Sprint Nextel formally announced plans to make a major bet on WiMax, a next-generation technology for high-speed wireless Internet communications that the telecom and wireless company plans to invest as much as US$5 billion in over the next 10 years.
Sprint announced it will market its WiMax offering under the brand name Xohm — pronounced “Zoam” — and that some users in Chicago and the Baltimore/Washington area could begin seeing service rolled out before the end of this year. More markets will be added early in 2008, and by the end of next year as many as 100 million Americans will have access through either Sprint or partner Clearwire.
WiMax was one of several technologies that Sprint highlighted during the Sprint Ahead Technology Summit event at its Reston, Va., headquarters on Thursday.
A Big Bet
The company also demonstrated some of the benefits of its Pivot service, through which cable subscribers can choose a bundle of service that includes closely integrated Sprint wireless. It also touted its efforts to create a next-generation of the walkie-talkie style push-to-talk service that Nextel had pioneered.
“We’ve executed the technology plan we laid out when we merged two years ago and, in doing so, we have advanced our vision of becoming the mobility services leader,” said Gary Forsee, Sprint chairman and CEO. “Our unique set of assets allows consumers to live the mobile lifestyle and businesses to increase productivity by making any place a workplace. Sprint is best-positioned in the marketplace to offer these capabilities.”
The WiMax bet is both the biggest and the boldest one for Sprint, which has struggled to keep pace with rivals such as AT&T and Verizon. While the so-called “4G,” or fourth-generation, network could offer far faster connectivity speeds than the 3G networks embraced by other carriers, Sprint is making a sizable investment in a yet-to-be-proven technology for which few products have been brought to market as of yet.
WiMax offers the prospect of connecting to the Internet with mobile devices at speeds that are up to five times faster than current technology allows. As important as the service, however, is that Sprint continues to sign up key partners to offers services and design devices to work with the network.
Thanks in large part to its Clearwire partnership, Sprint will have a broadband wireless network in place two years ahead of many competitors, Foresee said.
Sprint is seeing “significant momentum” around its WiMax push, said Barry West, the company’s chief technology officer. Sprint has already announced partnerships with Clearwire to build out the network and with Google to design consumer and business services to take advantage of the network.

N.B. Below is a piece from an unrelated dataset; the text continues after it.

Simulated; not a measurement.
{"formula": "Cd(HF)(AsF6)2", "space_group": "P2_1/c", "property": "spin–orbit splittings at the band edges", "method": {"name": "r²SCAN with spin–orbit coupling", "program": "dft", "known_error": "In our tests on 11 semiconductors with no atom heavier than tellurium, r²SCAN's split-off energies were typically 5% under the measured ones (in Carrier and Wei, arXiv:cond-mat/0403409), while its gaps are usually too narrow, and its spin splittings have had only one test against measurement (Sakano et al., arXiv:1205.3005)."}, "notes": ["The bands, and so the gap, were made self-consistent with spin–orbit coupling, with no atom moved.", "The crystal has an inversion, which with time reversal keeps every level twofold, so no band's spins are split.", "Coordinates of k are in the reciprocal axes of the conventional cell.", "The remaining notes are on the crystal's structure and ground state.", "The gap of a halide in r²SCAN is typically 25 to 35% too narrow, by our tests."], "structure": {"cell": {"a": 9.411, "b": 9.345, "c": 10.562, "beta": 104.02}, "sites": [["Cd", "4e", 0.2571, 0.1718, 0.0111], ["As", "4e", 0.0036, 0.6252, 0.2986], ["As", "4e", 0.4919, 0.6667, 0.6766], ["H", "4e", 0.1876, 0.036, 0.5941], ["F", "4e", 0.0476, 0.2249, 0.0756], ["F", "4e", 0.0487, 0.5252, 0.176], ["F", "4e", 0.1054, 0.2588, 0.8166], ["F", "4e", 0.1063, 0.5118, 0.4203], ["F", "4e", 0.1485, 0.0214, 0.2054], ["F", "4e", 0.1502, 0.7341, 0.3126], ["F", "4e", 0.2402, 0.0773, 0.5381], ["F", "4e", 0.3452, 0.723, 0.1569], ["F", "4e", 0.3497, 0.0654, 0.8178], ["F", "4e", 0.3896, 0.5407, 0.5676], ["F", "4e", 0.3954, 0.2069, 0.2201], ["F", "4e", 0.4582, 0.5799, 0.807], ["F", "4e", 0.4621, 0.253, 0.9587]], "relaxed_in": "r²SCAN", "starting_structure": "a measured one from the Crystallography Open Database"}, "values": {"r²SCAN_gap_without_the_coupling_eV": 5.43, "r²SCAN_gap_with_the_coupling_eV": 5.43, "valence_top_at": "near k = (0.33, 0, −0.33)", "conduction_bottom_at": "Γ", "valence_spin_splitting_meV": 0, "valence_spin_splitting_coefficient_α_eV_Å": 0, "conduction_spin_splitting_meV": 0, "conduction_spin_splitting_coefficient_α_eV_Å": 0}, "ground_state": {"method": "r²SCAN", "program": "dft", "energy_above_hull_meV_per_atom": 0, "magnetic_order": "none"}, "notes_on_the_results": {"notes": ["Without the coupling, neither edge is a threefold level that lies clear of the other bands, so no split-off energy is given."]}, "run_times": {"this_property": ["r²SCAN+SOC single point with band energies (68 atoms, 12 k-points, with a search for the band edges over many further k-points): 1.8 min on 16 vCPUs (Intel Xeon)."]}}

By 2010, West said, Sprint and Clearwire will reach 48 million households and five million small businesses via WiMax.
Hardware makers are also at work on devices customized to work on the high-speed networks, with Texas Instruments saying it will build chipsets for devices that Motorola will make to work on the Sprint grid. Nokia and Samsung are also set to debut WiMax phones by early next year.
“WiMax could be a huge growth opportunity nationwide for Sprint,” telecom analyst Jeff Kagan told the E-Commerce Times.
Sprint’s efforts have gained credibility thanks to high-profile partners such as Google, he said. “This looks very promising,” Kagan added.
Also by 2010, Sprint said it could see between $2 billion and $2.5 billion in new revenue from the WiMax push. The company is prepared to invest $2.5 billion in the build-out between now and 2008 and may invest that amount again in the years after that. It will take until 2011 before the WiMax business is cash flow positive, Sprint added.
As the third-largest wireless carrier, Sprint has also seen its growth rates fall below those of its top two rivals. Betting on a technology not yet proven is a risky move, but one that could pay major dividends.
While it’s not yet proven, WiMax has some major backers, with Intel and other major chipmakers promising to develop families of products to support devices — smartphones, consumer electronics and personal computers — that work on the technology.
WiMax may not dislodge 3G cellular networks as quickly as it usurps the paid-WiFi hotspot model, JupiterResearch analyst Ian Fogg told the E-Commerce Times.
“WiMax is still a technology searching for its best market niche,” Fogg said. Timing will be critical and by getting its network up and running as soon as this year, Sprint may help convince wireless users to build WiMax devices into their buying plans in the near future, though it will still take time for that shift to occur.
While a nationwide high-speed network is an appealing marketing hook, Fogg said many users are more likely to need only municipal-wide high-speed Internet access, or access in specific areas, which WiFi can still provide. A key factor will be how WiMax services are priced, he added.